B. Award shall mean the award of Deferred Shares made to Participant pursuant to the terms of the Agreement.
C. Award Date shall mean the date the Deferred Shares were awarded to Participant pursuant to the terms of the Agreement and shall be the date indicated in Paragraph 1 of the Agreement.
D. Board shall mean the Corporation’s Board of Directors.
E. Change in Control shall have the meaning assigned to such term in the Plan
F. Common Stock shall mean shares of the Corporation’s common stock.
G. Corporation shall mean SJW Corp., a California corporation, and any successor corporation to all or substantially all of the assets or voting stock of SJW Corp. which shall by appropriate action adopt the Plan.
H. Deferred Shares shall mean (i) the shares of Common Stock subject to the Award which are credited to the Deferred Stock Account as phantom shares of Common Stock and (ii) any additional phantom shares of Common Stock credited to such account as a result of the dividend equivalent rights provided under Paragraph 3 of the Agreement. The Deferred Shares shall be issued to the Participant as actual shares of Common Stock in accordance with the distribution provisions of Paragraph 6 of the Agreement.

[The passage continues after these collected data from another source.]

DFT results

crystal  space group  case  observed  method  remark  result
MgRuSbO6  P4_2nm  at 600 K  -  r2SCAN  -  κph ∥ a 8.6 W/(m K); lattice thermal conductivity κl in the b direction 8.6 W/(m K); c-axis phonon thermal conductivity kph 11 W/(m K)
CaIn2Se4  Cccm  -  -  r2SCAN+rVV10  -  maximum phonon frequency 256 1/cm; average phonon frequency ⟨ω⟩ 131 1/cm; Debye temperature ΘD based on the mean phonon frequency ⟨ω⟩ 251 K; maximum phonon gap width Δω_max 0 1/cm; vibrational energy at 0 K 24.3 meV/atom; specific isochoric heat capacity cv at T = 298 K 0.286 J g⁻¹ K⁻¹
Ca3Ta2O8  C2/c  -  -  r2SCAN  -  square root of the a-axis mean-square displacement of O at 298 K 0.112 Å; RMS atomic displacement (O, b axis, 298 K) 0.092 Å; root-mean-square displacement of oxygen along the c axis at 298 K 0.097 Å
Sr4P2Te  Fd-3m  electron transport  -  r2SCAN+SOC  -  peak relaxation-time-normalized power factor at 300 K 2.6 ×10¹⁰ W/(m K² s); peak relaxation-time-normalized power factor at 600 K 6.9 ×10¹⁰ W/(m K² s); peak relaxation-time-normalized power factor at 900 K 11 ×10¹⁰ W/(m K² s)
Cu2CdSiS4  I-42m  hole carriers  -  r2SCAN+SOC  -  thermoelectric power at 300 K and a carrier density of 1e+18 cm⁻³ 607 uV/K; thermoelectric power at 300 K and a carrier density of 1e+19 cm⁻³ 412 uV/K; thermoelectric power at 300 K and a carrier density of 1e+20 cm⁻³ 239 uV/K; thermoelectric power at 300 K and a carrier density of 1e+21 cm⁻³ 116 uV/K
BaAg2O4  I4_1/a  -  -  r2SCAN  -  rms vibrational amplitude of silver along a single axis at T = 0 K 0.034 Å; rms vibrational amplitude of barium along a single axis at T = 0 K 0.037 Å; rms vibrational amplitude of oxygen along a single axis at T = 0 K 0.058 Å
Pd2AuF6  C2/m  -  -  r2SCAN+rVV10 and HSE06  -  electronic contribution to the dielectric constant 3.46; vibrational part of the static dielectric constant 1.35; refractive index (RI) 1.86; optical birefringence 0.382; reflectance in the transparent region below the gap 0.090; electronic polarizability 14.8 Å³ per formula unit
Y2RhIrAl  Imm2  -  -  r2SCAN  -  maximum phonon energy 45 meV
SrAl2O4  C2  -  -  r2SCAN  -  powder SHG coefficient 0.35 pm/V; d_max for E(2ω) ∥ E(ω) 0.63 pm/V; Miller's delta 0.065 pm/V
SrCuPS4  I-4  -  -  r2SCAN+rVV10 and r2SCAN  -  stiffness coefficient c16 -4.0 GPa
BaAu5  P6/mmm  -  -  r2SCAN  -  unscreened plasma frequency 5.6 eV; Fermi velocity vF (rms) 0.73 ×10⁶ m/s; sum of the spin-up and spin-down DOS at the Fermi energy 0.50 per eV per atom; electron–phonon coupling constant λ 0.71; transport electron-phonon coupling constant 0.74; energy below which phonons contribute 50% of the transport coupling constant λtr 5.8 meV
MgHg2Se3  Imm2  -  -  r2SCAN+rVV10 and r2SCAN  -  maximum longitudinal piezoelectric modulus e 0.38 C/m2; maximum d33 over all directions 9.4 pC/N; largest shear piezoelectric modulus d 17.2 pC/N; hydrostatic piezoelectric strain coefficient (magnitude) 0.1 pC/N; longitudinal g_max 68.2 mV m/N; highest thickness coupling coefficient k_t² 1.3 %
orthorhombic arsenic(V) oxide  -  hole carriers  -  r2SCAN+SOC  The holes are so heavy that they may hop rather than move in bands, which the calculation assumes  peak relaxation-time-normalized power factor at 300 K 9.3 ×10¹⁰ W/(m K² s); peak relaxation-time-normalized power factor at 600 K 14 ×10¹⁰ W/(m K² s); peak relaxation-time-normalized power factor at 900 K 15 ×10¹⁰ W/(m K² s)
BiCuZrS4  Imma  -  -  r2SCAN  -  electronic contribution to the dielectric constant 11.2; vibrational part of the static dielectric constant 18.9; refractive index (RI) 3.35; optical birefringence 0.049; reflectance in the transparent region below the gap 0.292; electronic polarizability 28.8 Å³ per formula unit
AgIn4GaSe8  P-42m  -  -  r2SCAN+rVV10 and r2SCAN  -  max. thickness-shear k² 3.2 %; maximum effective transverse piezoelectric stress constant of a clamped thin film 0.31 C/m2; largest energy harvesting figure of merit e31,f²/ε 1.1 GPa
FeZr6Cl14  Cmce  -  -  r2SCAN+rVV10  -  phonon free energy at 50 K 35 meV/atom; phonon free energy at 100 K 31 meV/atom; phonon free energy at 200 K 13 meV/atom; phonon free energy at 298 K -15 meV/atom; phonon free energy at 600 K -143 meV/atom; phonon free energy at 1000 K -372 meV/atom
NH4LiPO3F  P21/c  -  -  r2SCAN+rVV10  without LO-TO splitting  ω_max(Γ) 3372 1/cm
AgF  P63/mmc  -  AgF (rocksalt, Fm-3m): band gap 2.8 eV (indirect)  r2SCAN  -  computed electronic band gap 0.24 eV
CaIn5O8  F-43m  -  -  r2SCAN  -  electron-phonon resistivity at 300 K 160.0 micro-ohm cm
thallium bismuth sulfide  R-3m  -  -  r2SCAN+rVV10  -  mean onsite force constant of the thallium atoms 26 N/m; mean onsite force constant of the bismuth atoms 85 N/m; mean onsite force constant of the sulfur atoms 64 N/m
ErSCl  Pmmn  hole carriers  -  r2SCAN+SOC  -  thermoelectric power at 300 K and a carrier density of 1e+18 cm⁻³ 532 uV/K; thermoelectric power at 300 K and a carrier density of 1e+19 cm⁻³ 334 uV/K; thermoelectric power at 300 K and a carrier density of 1e+20 cm⁻³ 144 uV/K; thermoelectric power at 300 K and a carrier density of 1e+21 cm⁻³ 50 uV/K
CaCdGe  P-62m  -  -  HSE06+SOC  -  thermopower of the undoped material at 300 K assuming DOS-proportional scattering -4 uV/K; thermopower of the undoped material at 600 K assuming DOS-proportional scattering 2 uV/K; thermopower of the undoped material at 900 K assuming DOS-proportional scattering 4 uV/K
Sr3FeRhO6  R-3c  at 600 K  -  r2SCAN+U  -  50% thermal conductivity accumulation frequency 78 1/cm; 90% thermal conductivity accumulation frequency 243 1/cm
lithium tartrate  C222_1  -  -  r2SCAN  signs depend on the cell's orientation  second-order non-linear optical coefficient d14 0.10 pm/V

I. Deferred Stock Account shall mean the account on the Corporation’s books to which the Deferred Shares, including the Deferred Shares resulting from the dividend equivalent rights provided under Paragraph 3 of the Agreement, are credited in accordance with Paragraphs 3 and 5 of the Agreement.
J. Fair Market Value shall mean the closing price of the Common Stock on the New York Stock Exchange on each relevant date under the Agreement.
K. Participant shall mean the person to whom the Award is granted pursuant to the terms of the Agreement.
L. Plan shall mean the Corporation’s Long Term Incentive Plan, as amended and restated from time to time.
M. Plan Administrator shall mean the Executive Compensation Committee of the Board.